I'm doing this Titanic thing on Kaggle and tried using make_column_transformer() and pipeline after using train_test_split(). My code is as below.
preprocess = make_column_transformer(
(StandardScaler(), ['Age','Fare']),
(OneHotEncoder(), ['Pclass', 'SibSp','Parch', 'Family_size','Sex', 'Embarked', 'Initial', 'Fare_cat']))
model = make_pipeline(preprocess, LogisticRegression())
model.fit(X_train, y_train)
predictions = model.predict(X_test)
And this works just fine.

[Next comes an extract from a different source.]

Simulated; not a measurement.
{"material": "amorphous Pr₁O₁.₂₉N₀.₁₄ on 4H-SiC", "family": "amorphous insulators on GaN and silicon carbide", "design": {"channel": "4H-SiC", "host": "Pr", "guest": null, "share": 0.2, "nitrogen": 0.1}, "what": "one cell of amorphous Pr₁O₁.₂₉N₀.₁₄", "formula": "Pr38N6O48", "method": "Quenched from the melt with the learned potential PET-MAD, which also gave the vibrations, and relaxed with its cell in r²SCAN (our DFT code). The gap with vibrations is from one snapshot, so its difference from the gap at rest is noisy. A gap is at Γ. It passes over one filled level for every 20 anions, and up to as many empty ones that are spread over fewer than ten atoms. The optical permittivity is from r²SCAN in VASP.", "check_against_measurements": {"summary": "Barriers for holes were compared with 18 photoemission values from three groups, mostly of simple oxides on GaN. A change of insulator within one group's values was 0.63 eV off, against 1.03 eV for predicting no change, but among the metal oxides alone it was hardly better than predicting no change. Barriers for electrons failed the same check (1.6 eV off, no better than no change), and oxynitrides, the interface's own dipole and the other properties are unchecked.", "properties": {"barrier for holes": {"bar": "missed, with an error in a change of 0.63 eV, where 0.5 was allowed and predicting no change gives 1.03", "least_change_taken_as_resolved": "0.65 eV"}}, "failed": {"barrier for electrons": "an error in a change of 1.63 eV, against a bar of 0.50 and 1.60 for predicting no change"}}, "known_limit": "Against 12 measured cases on GaN and SiC, ten of this method's conduction edges were within about 0.8 eV, as often high as low. MgO's was about 3 eV too low, and that of an oxide of Al and Ti 1.5 eV too high. So a change in the barrier for electrons between insulators was no better than predicting none. Where our DFT code holds a lanthanide's 4f shell in the core, it uses pslibrary's PAW files with an added f projector. That projector was set by agreement with VASP, so a repeat in VASP isn't wholly independent.", "caveats": ["The learned potential treated Pr as La. DFT has Pr with its 4f shell in the core, so the edges leave out any 4f levels.", "By our own rule, a cell is partly crystallised if its cations' strongest Bragg peak is over half a perfect crystal's. Glassy ones have 0.15 to 0.4 of it, and some lie between.", "The hybrid's gaps of these glasses can miss those of real films by about 2 eV either way. Silica's is 9.9 eV against a measured 8.9 (Afanas'ev and Stesmans, 2000), and MgO's barriers on GaN are 2.3 eV for holes and 0.1 for electrons, against a measured 1.2 and 2.8 (Supardan and colleagues, 2019)."], "quench_ps": 13.8, "partly_crystallised": false, "density_g_cm3": 6.258, "optical_permittivity_zz": 4.606, "gap_ev": {"r2scan": 2.527, "hse06": 3.266, "dielectric_dependent_pbe0": 3.754, "dielectric_dependent_pbe0_with_vibrations": 3.72}, "cations": {"Pr": {"anions_around": 5.816, "median_bond_angstrom": 2.429}}, "largest_force_left_ev_angstrom": 0.246, "structure_from_learned_potential": {"lattice_angstrom": [[11.976, 0.0, 0.0], [0.0, 11.976, 0.0], [0.0, 0.0, 11.976]], "sites_fractional": [["O", 0.2072, 0.846, 0.4893], ["O", 0.1884, 0.7027, 0.1552], ["Pr", 0.1407, 0.2075, 0.6308], ["Pr", 0.6021, 0.6333, 0.699], ["O", 0.1121, 0.0791, 0.4923], ["Pr", 0.077, 0.3977, 0.8969], ["Pr", 0.3725, 0.4549, 0.5087], ["Pr", 0.0078, 0.6665, 0.0797], ["N", 0.7369, 0.0544, 0.9196], ["O", 0.759, 0.715, 0.6213], ["O", 0.3115, 0.4297, 0.1357], ["N", 0.5514, 0.1359, 0.2404], ["O", 0.7555, 0.5674, 0.3586], ["Pr", 0.3857, 0.4528, 0.9435], ["Pr", 0.1887, 0.3701, 0.2927], ["O", 0.7698, 0.3189, 0.3718], ["O", 0.5234, 0.8113, 0.6229], ["O", 0.4423, 0.2689, 0.9945], ["N", 0.7053, 0.2888, 0.0782], ["Pr", 0.8965, 0.9163, 0.2738], ["Pr", 0.4059, 0.7543, 0.4693], ["O", 0.7348, 0.8494, 0.1672], ["O", 0.9829, 0.0835, 0.7012], ["Pr", 0.2928, 0.1585, 0.9049], ["O", 0.2559, 0.342, 0.8479], ["O", 0.0277, 0.3353, 0.1847], ["O", 0.353, 0.6452, 0.9676], ["Pr", 0.7814, 0.876, 0.9756], ["O", 0.8281, 0.5639, 0.1151], ["O", 0.2316, 0.1888, 0.2542], ["Pr", 0.0603, 0.9817, 0.8611], ["O", 0.6845, 0.7094, 0.8964], ["O", 0.2292, 0.0654, 0.7452], ["O", 0.4768, 0.1244, 0.8114], ["O", 0.0823, 0.8122, 0.7468], ["Pr", 0.5456, 0.9254, 0.2391], ["Pr", 0.0512, 0.9255, 0.5804], ["O", 0.354, 0.8749, 0.2883], ["O", 0.0498, 0.3699, 0.7037], ["O", 0.4131, 0.024, 0.4954], ["Pr", 0.4985, 0.7719, 0.9554], ["Pr", 0.2346, 0.6987, 0.807], ["N", 0.2022, 0.3484, 0.4963], ["O", 0.0478, 0.2056, 0.9457], ["Pr", 0.685, 0.8714, 0.5186], ["Pr", 0.9144, 0.709, 0.7803], ["Pr", 0.6381, 0.4436, 0.453], ["O", 0.5141, 0.5887, 0.5349], ["O", 0.689, 0.4591, 0.6418], ["Pr", 0.2538, 0.0307, 0.3751], ["Pr", 0.1195, 0.5101, 0.5688], ["Pr", 0.556, 0.1368, 0.4526], ["O", 0.9035, 0.8576, 0.4698], ["Pr", 0.7849, 0.0569, 0.7256], ["Pr", 0.084, 0.1309, 0.1369], ["Pr", 0.6749, 0.6689, 0.2115], ["O", 0.8749, 0.412, 0.8817], ["N", 0.2886, 0.6025, 0.3837], ["Pr", 0.8794, 0.6605, 0.4691], ["O", 0.892, 0.0771, 0.1431], ["Pr", 0.4929, 0.3228, 0.18], ["Pr", 0.1414, 0.7352, 0.3407], ["Pr", 0.8458, 0.2142, 0.964], ["Pr", 0.2683, 0.8822, 0.109], ["Pr", 0.566, 0.2968, 0.7395], ["Pr", 0.748, 0.1708, 0.2447], ["Pr", 0.888, 0.4398, 0.2635], ["O", 0.5509, 0.4669, 0.8381], ["O", 0.9506, 0.7329, 0.2656], ["O", 0.2774, 0.5806, 0.6662], ["Pr", 0.3719, 0.6009, 0.1972], ["O", 0.5056, 0.7406, 0.1465], ["O", 0.0708, 0.6005, 0.8998], ["Pr", 0.5652, 0.1133, 0.9965], ["O", 0.5538, 0.5117, 0.1061], ["N", 0.1876, 0.0191, 0.0045], ["O", 0.9668, 0.8214, 0.9849], ["O", 0.3718, 0.836, 0.8211], ["Pr", 0.4251, 0.9763, 0.6921], ["O", 0.6262, 0.0397, 0.6105], ["O", 0.4711, 0.9483, 0.046], ["O", 0.9447, 0.5772, 0.6363], ["O", 0.7136, 0.0058, 0.3671], ["Pr", 0.8581, 0.3917, 0.6921], ["O", 0.8602, 0.8888, 0.7838], ["O", 0.1149, 0.942, 0.2451], ["Pr", 0.7014, 0.4742, 0.9867], ["O", 0.5187, 0.3013, 0.5557], ["O", 0.4765, 0.4256, 0.3413], ["O", 0.5859, 0.7841, 0.3761], ["O", 0.0159, 0.5305, 0.3902], ["O", 0.7497, 0.2474, 0.7652]]}, "structure_after_r2scan": {"lattice_angstrom": [[11.253, -0.53, 0.295], [-0.53, 11.966, 0.531], [0.295, 0.531, 12.288]], "sites_fractional": [["O", 0.1547, 0.7404, 0.4793], ["O", 0.2118, 0.7194, 0.1238], ["Pr", 0.1013, 0.1945, 0.6144], ["Pr", 0.5495, 0.6057, 0.7029], ["O", 0.1117, 0.0487, 0.5025], ["Pr", 0.1293, 0.4384, 0.8403], ["Pr", 0.3389, 0.4071, 0.6052], ["Pr", 0.0306, 0.6505, 0.0581], ["N", 0.7136, 0.9774, 0.9121], ["O", 0.7118, 0.7287, 0.6669], ["O", 0.301, 0.4463, 0.1128], ["N", 0.5404, 0.1285, 0.2614], ["O", 0.7375, 0.5777, 0.3495], ["Pr", 0.4359, 0.468, 0.9604], ["Pr", 0.184, 0.3591, 0.3099], ["O", 0.7119, 0.3173, 0.3542], ["O", 0.4596, 0.7957, 0.6514], ["O", 0.4458, 0.2636, 0.0035], ["N", 0.7376, 0.2514, 0.0462], ["Pr", 0.8795, 0.9212, 0.2951], ["Pr", 0.37, 0.7383, 0.5028], ["O", 0.7223, 0.8558, 0.1834], ["O", 0.9764, 0.1171, 0.7823], ["Pr", 0.2911, 0.1941, 0.8959], ["O", 0.3413, 0.3813, 0.8021], ["O", 0.9816, 0.2838, 0.2564], ["O", 0.4562, 0.6497, 0.8693], ["Pr", 0.8541, 0.8995, 0.0306], ["O", 0.8581, 0.5306, 0.1293], ["O", 0.2632, 0.1953, 0.2416], ["Pr", 0.0965, 0.9698, 0.8278], ["O", 0.7426, 0.7172, 0.9766], ["O", 0.242, 0.1225, 0.7262], ["O", 0.4791, 0.1328, 0.8189], ["O", 0.2008, 0.8733, 0.6984], ["Pr", 0.5414, 0.9198, 0.2559], ["Pr", 0.0504, 0.8695, 0.5676], ["O", 0.3237, 0.8679, 0.2886], ["O", 0.0514, 0.3743, 0.685], ["O", 0.4075, 0.0137, 0.4992], ["Pr", 0.5536, 0.8091, 0.9585], ["Pr", 0.2801, 0.7193, 0.794], ["N", 0.1915, 0.3505, 0.4975], ["O", 0.1069, 0.2751, 0.9642], ["Pr", 0.6632, 0.8774, 0.5356], ["Pr", 0.861, 0.7253, 0.8017], ["Pr", 0.5836, 0.4476, 0.4287], ["O", 0.4624, 0.567, 0.5304], ["O", 0.6762, 0.4831, 0.6106], ["Pr", 0.267, 0.0374, 0.3641], ["Pr", 0.1022, 0.5349, 0.5248], ["Pr", 0.5764, 0.143, 0.4517], ["O", 0.8716, 0.8266, 0.4684], ["Pr", 0.7819, 0.0438, 0.7418], ["Pr", 0.0951, 0.1398, 0.1385], ["Pr", 0.6988, 0.6544, 0.1713], ["O", 0.914, 0.4195, 0.8799], ["N", 0.1132, 0.5476, 0.3181], ["Pr", 0.8077, 0.636, 0.5167], ["O", 0.8972, 0.0647, 0.1297], ["Pr", 0.4595, 0.2958, 0.1894], ["Pr", 0.1247, 0.7623, 0.2914], ["Pr", 0.9061, 0.2214, 0.927], ["Pr", 0.2915, 0.9011, 0.0626], ["Pr", 0.574, 0.2994, 0.738], ["Pr", 0.7705, 0.1875, 0.2268], ["Pr", 0.8949, 0.4486, 0.3096], ["O", 0.6174, 0.4589, 0.8403], ["O", 0.9482, 0.7736, 0.1845], ["O", 0.2564, 0.5796, 0.6611], ["Pr", 0.3483, 0.5906, 0.2059], ["O", 0.506, 0.7167, 0.1343], ["O", 0.1433, 0.6063, 0.9075], ["Pr", 0.5848, 0.1171, 0.9853], ["O", 0.5733, 0.4807, 0.1029], ["N", 0.1711, 0.0362, 0.9948], ["O", 0.9964, 0.8032, 0.9284], ["O", 0.3634, 0.874, 0.8843], ["Pr", 0.4029, 0.9948, 0.6946], ["O", 0.6215, 0.0357, 0.6224], ["O", 0.4905, 0.9544, 0.0702], ["O", 0.9385, 0.6201, 0.6676], ["O", 0.7226, 0.0155, 0.3777], ["Pr", 0.858, 0.4212, 0.6948], ["O", 0.9179, 0.8982, 0.716], ["O", 0.0908, 0.9698, 0.2741], ["Pr", 0.7421, 0.4417, 0.9986], ["O", 0.5049, 0.2932, 0.5616], ["O", 0.4153, 0.4319, 0.3211], ["O", 0.553, 0.7942, 0.414], ["O", 0.9073, 0.4746, 0.4986], ["O", 0.7598, 0.2399, 0.7681]]}, "run_times": ["r²SCAN and HSE06 on the channel's crystal in our DFT code (8 atoms): 8 s on 16 vCPUs (Intel Xeon).", "melt, quench and vibrations of the glass with PET-MAD, 6 runs (92 atoms): 1,546 to 1,641 s each on 4 vCPUs (AMD EPYC).", "r²SCAN relaxation of the glass in our DFT code, 6 runs (92 atoms): 495 to 976 s each on 16 vCPUs (Intel Xeon).", "levels of the glass in our DFT code, once with HSE06 and twice with dielectric-dependent PBE0, 6 runs (92 atoms): 332 to 508 s each on 16 vCPUs (AMD EPYC, Intel Xeon).", "melt and quench of the insulator on the channel with PET-MAD, 10 runs (267 atoms): 867 to 1,894 s each on 16 vCPUs (AMD EPYC, Intel Xeon).", "r²SCAN relaxation of the stack in our DFT code, 10 runs (363 atoms): 298 to 658 s each on 16 vCPUs (AMD EPYC, Intel Xeon)."]}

However, when I tried it on the test dataset for the submission
y_train_submit = train_data.Survived.values
X_train_submit = train_data[['Pclass','Sex','Age','SibSp','Parch','Fare','Embarked', 'Initial','Family_size', 'Fare_cat']]
X_test_submit = test_data[['Pclass','Sex','Age','SibSp','Parch','Fare','Embarked', 'Initial','Family_size', 'Fare_cat']]
model.fit(X_train_submit, y_train_submit)
predictions_submit = model.predict(X_test_submit)
it gives this error on the predictions_submit line.
ValueError: Found unknown categories [9] in column 2 during transform
After some experiments, I figured that the error comes from OneHotEncoder(). The columns and data types are all exactly the same, I did the exact same thing to both DataFrames, so why doesn't it work with the test dataset and how should I apply OneHotEncoder in this case?
you should add the function make_column_transformer here, people cannot know what it does if you do not share it.
My feeling is that you made two One Hot Encoder objects, one for the training and one for the test, which is wrong. You should use the one for the training set in order to transorm both training and test. You should add also handle_unknown aegument, in case that you have in the test set an element which does not appear in the training set.